Deep and Sparse Denoising Benchmarks for Spectral Data Cubes of High-z Galaxies: From Simulations to ALMA observations
Arnab Lahiry, Tanio Díaz-Santos, Jean-Luc Starck, Niranjan Chandra Roy, Daniel Anglés-Alcázar, Grigorios Tsagkatakis, Panagiotis Tsakalides
TL;DR
This work benchmarks four denoising strategies—PCA, ICA, iterative 2D-1D wavelet soft thresholding, and a supervised 3D U-Net—for spectral cubes of high-redshift galaxies across synthetic toy datasets, FIRE mock IFU cubes, and real ALMA observations (CRISTAL and W2246). It demonstrates that while unsupervised wavelet methods robustly reduce noise and preserve flux in moderate-SNR data, the 3D U-Net excels in RMSE reduction and morphology preservation on synthetic and CRISTAL-like data, albeit with hallucination risks at very low SNR and limited performance on morphologies not present in the training distribution. The study emphasizes the value of a synthetic training framework for transfer learning to real observations, while highlighting the need for physically informed priors and uncertainty quantification to ensure robustness across diverse morphologies, including diffuse and merger-driven emission. Overall, the proposed framework enables transferable, high-fidelity denoising for ALMA and future IFU datasets from facilities like JWST and VLT/MUSE, enhancing flux conservation and kinematic recovery in faint, high-z galaxies.
Abstract
Beyond cosmic noon, galaxies appear as faint whispers amid noise, yet this epoch is key to understanding massive galaxy assembly. ALMA's sensitivity to cold dust and [C II] emission allows us to probe their interstellar medium, but faint signals make robust denoising essential. We evaluate and benchmark denoising strategies including Principal Component Analysis, Independent Component Analysis, sparse unsupervised representations: iterative soft thresholding with 2D-1D wavelets, and supervised deep learning with a 3D U-Net, to identify techniques that suppress noise while preserving flux and morphology across peak SNRs of 2.5-8, applied to (i) synthetic spectral cubes of rotating toy disk galaxies, (ii) synthetic [C II] IFU cubes from FIRE simulations, and (iii) ALMA [C II] observations of CRISTAL galaxies and W2246-0526. Performance is assessed via RMSE, conservation of flux and spectra, noise reduction, and SNR improvement of the central galaxy.
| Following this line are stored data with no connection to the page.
Relaxed point defects in CuGaAl2S5 (C2)

Each is one defect in a periodic cell, named by the atoms that it adds and removes. Nearby atoms may have rearranged, and its site needn't be the most stable one. Unless it was free, the lattice is the bulk crystal's, which may come from another functional.

Ga in place of one S atom (Al12Cu6Ga7S29, charge -1), relaxed in r2SCAN:
54
Lattice="5.8897 -7.9252 0.0007 5.8897 7.9252 0.0007 -0.1008 0 11.6825" pbc="T T T"
S 7.704 -1.207 0.644
S 7.649 4.142 0.587
S 1.629 1.284 0.679
Ga 3.548 0.16 1.189
Ga 9.459 2.807 1.186
Ga 9.627 -2.584 1.269
S 5.345 -3.89 1.744
S 5.314 1.44 1.698
S 5.364 6.776 1.882
Al 7.007 -5.236 2.444
Al 6.987 0.073 2.383
Al 7.017 5.419 2.429
S 8.797 1.444 2.946
S 2.968 -1.208 2.968
S 8.764 -3.851 3.065
Cu 4.741 -2.619 3.547
Cu 4.693 2.672 3.536
Cu 10.601 0.123 3.648
S 6.445 -1.196 4.117
S 6.476 4.031 4.054
S 6.482 -6.468 4.201
Al 8.17 -2.449 4.825
Al 2.343 0.199 4.779
Al 8.212 2.831 4.772
S 4.131 -3.915 5.324
S 4.14 1.377 5.331
S 9.962 -1.228 5.355
S 1.672 -1.309 6.273
S 7.534 1.402 6.346
S 7.56 -3.879 6.424
Al 3.474 -2.468 6.891
Al 9.302 0.191 6.937
Al 3.489 2.84 6.902
S 5.292 4.101 7.325
S 5.176 -6.519 7.565
S 5.227 -1.276 7.591
Cu 1.082 0.037 7.993
Cu 6.918 2.71 8.12
Cu 6.961 -2.64 8.237
S 2.852 1.372 8.634
S 2.852 -3.856 8.718
S 8.769 -1.219 8.75
Al 4.862 5.345 9.115
Al 4.648 0.085 9.228
Al 4.664 -5.218 9.271
S 6.314 1.421 9.923
S 6.43 6.78 9.85
S 6.319 -3.959 10.001
Ga 2.228 -2.449 10.46
Ga 8.06 0.115 10.516
Ga 2.214 2.653 10.567
Ga 4.013 4.106 10.973
S 4.046 -1.182 11.076
S 9.857 1.45 11.078

Ga in place of one S atom (Al12Cu6Ga7S29, charge -3), loosely relaxed in r2SCAN:
54
Lattice="5.8897 -7.9252 0.0007 5.8897 7.9252 0.0007 -0.1008 0 11.6825" pbc="T T T"
S 7.671 -1.203 0.612
S 7.76 4.132 0.635
Ga 9.7 -2.759 0.729
S 1.656 1.411 0.667
Ga 3.473 0.217 1.19
Ga 9.536 2.773 1.209
S 5.381 -3.914 1.811
S 5.327 1.335 1.819
S 5.328 6.706 1.772
Al 7.018 -0.008 2.394
Al 6.97 5.421 2.414
Al 7.073 -5.26 2.482
S 8.774 -3.837 2.998
S 2.938 -1.214 2.97
S 8.808 1.417 2.953
Cu 4.642 2.704 3.541
Cu 4.724 -2.594 3.559
Cu 10.618 0.024 3.565
S 6.469 4.027 4.061
S 6.454 -6.516 4.207
S 6.471 -1.236 4.152
Al 8.212 -2.52 4.779
Al 2.327 0.184 4.788
Al 8.205 2.819 4.758
S 4.1 -3.899 5.334
S 9.957 -1.233 5.348
S 4.118 1.378 5.328
S 1.648 -1.299 6.305
S 7.546 1.402 6.345
S 7.557 -3.892 6.412
Al 3.432 -2.473 6.923
Al 3.468 2.802 6.945
Al 9.301 0.155 6.964
S 5.186 4.114 7.475
S 5.164 -6.528 7.586
S 5.178 -1.259 7.582
Cu 1.079 0.027 8.078
Cu 6.883 2.735 8.082
Cu 6.942 -2.621 8.215
S 2.837 -3.869 8.734
S 8.746 -1.233 8.746
S 2.813 1.417 8.67
Al 4.564 0.105 9.217
Al 4.692 -5.207 9.296
Al 4.623 5.103 9.487
S 6.321 6.685 9.844
S 6.329 1.366 9.853
S 6.277 -3.879 10.003
Ga 2.166 -2.433 10.462
Ga 8.048 0.075 10.502
Ga 2.534 3.218 10.618
S 3.98 -1.146 11.083
S 9.858 1.431 11.076
Ga 4.855 3.362 11.277

Ga in place of one S atom (Al12Cu6Ga7S29, charge +2, atomic moments summing to 0.7 μB), loosely relaxed in r2SCAN:
54
Lattice="5.8897 -7.9252 0.0007 5.8897 7.9252 0.0007 -0.1008 0 11.6825" pbc="T T T"
S 1.896 1.566 0.558
S 7.623 -1.239 0.7
S 7.6 4.038 0.677
Ga 9.629 -2.416 1.039
Ga 3.606 0.171 1.204
Ga 9.483 2.77 1.273
S 5.339 -3.861 1.766
S 5.377 1.386 1.808
S 5.429 6.773 1.852
Al 7.062 -5.159 2.383
Al 7.018 0.032 2.501
Al 7.02 5.345 2.488
S 8.903 -3.819 2.914
S 2.978 -1.247 2.977
S 8.832 1.397 3.059
Cu 4.809 -2.63 3.615
Cu 4.713 2.673 3.601
Cu 10.673 0.04 3.679
S 6.501 -6.461 4.128
S 6.543 -1.249 4.242
S 6.453 4.065 4.226
Al 2.339 0.199 4.658
Al 8.252 -2.566 4.777
Al 8.2 2.794 4.85
S 4.138 1.295 5.338
S 4.122 -3.941 5.362
S 10.07 -1.25 5.588
S 7.554 -3.908 6.404
S 1.756 -1.268 6.438
S 7.443 1.355 6.403
Al 3.349 2.673 6.874
Al 3.561 -2.612 7.029
Al 9.174 0.211 7.15
Al 5.67 5.875 7.212
S 5.096 -6.494 7.625
S 5.19 -1.239 7.589
S 5.036 3.856 7.883
Cu 6.891 -2.646 8.214
Cu 0.925 0.105 8.17
Cu 6.946 2.585 8.229
S 2.78 1.344 8.732
S 8.713 3.988 8.806
S 8.623 -1.254 8.911
Al 4.604 0.006 9.318
Al 4.651 -5.261 9.427
S 6.094 6.365 9.689
S 6.264 -3.871 10.035
S 6.192 1.41 10.051
Ga 4.067 4.898 10.066
Ga 2.312 2.955 10.399
Ga 2.089 -2.553 10.533
Ga 7.947 0.156 10.63
S 3.901 -1.255 11.106
S 9.847 1.367 11.183

Ga in place of one S atom (Al12Cu6Ga7S29, charge -2, atomic moments summing to 0.5 μB), loosely relaxed in r2SCAN:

For synthetic cubes: PCA and ICA provide marginal improvement; IST reduces noise effectively at moderate SNRs but can suppress emission at low SNRs; and the U-Net outperforms IST, though it can produce quantifiable hallucinations at lower-SNRs. For moderate-SNR observations (ALMA-CRISTAL), U-Net and IST achieve comparable performance, conserving >91% flux and increasing SNR by >6. However, for observations with complex morphologies absent in the training set (W2246), the U-Net underperforms relative to IST, recovering ~80% flux, while IST robustly conserves flux and improves SNR by ~3, highlighting generalisation challenges and the need for physically-motivated training priors. We conclude that IST is a robust unsupervised denoiser for moderate-SNR data, and a synthetically trained U-Net generalises effectively to real data, dependent on training priors. This framework offers a pathway for transferable denoising for ALMA, VLT/MUSE, and JWST.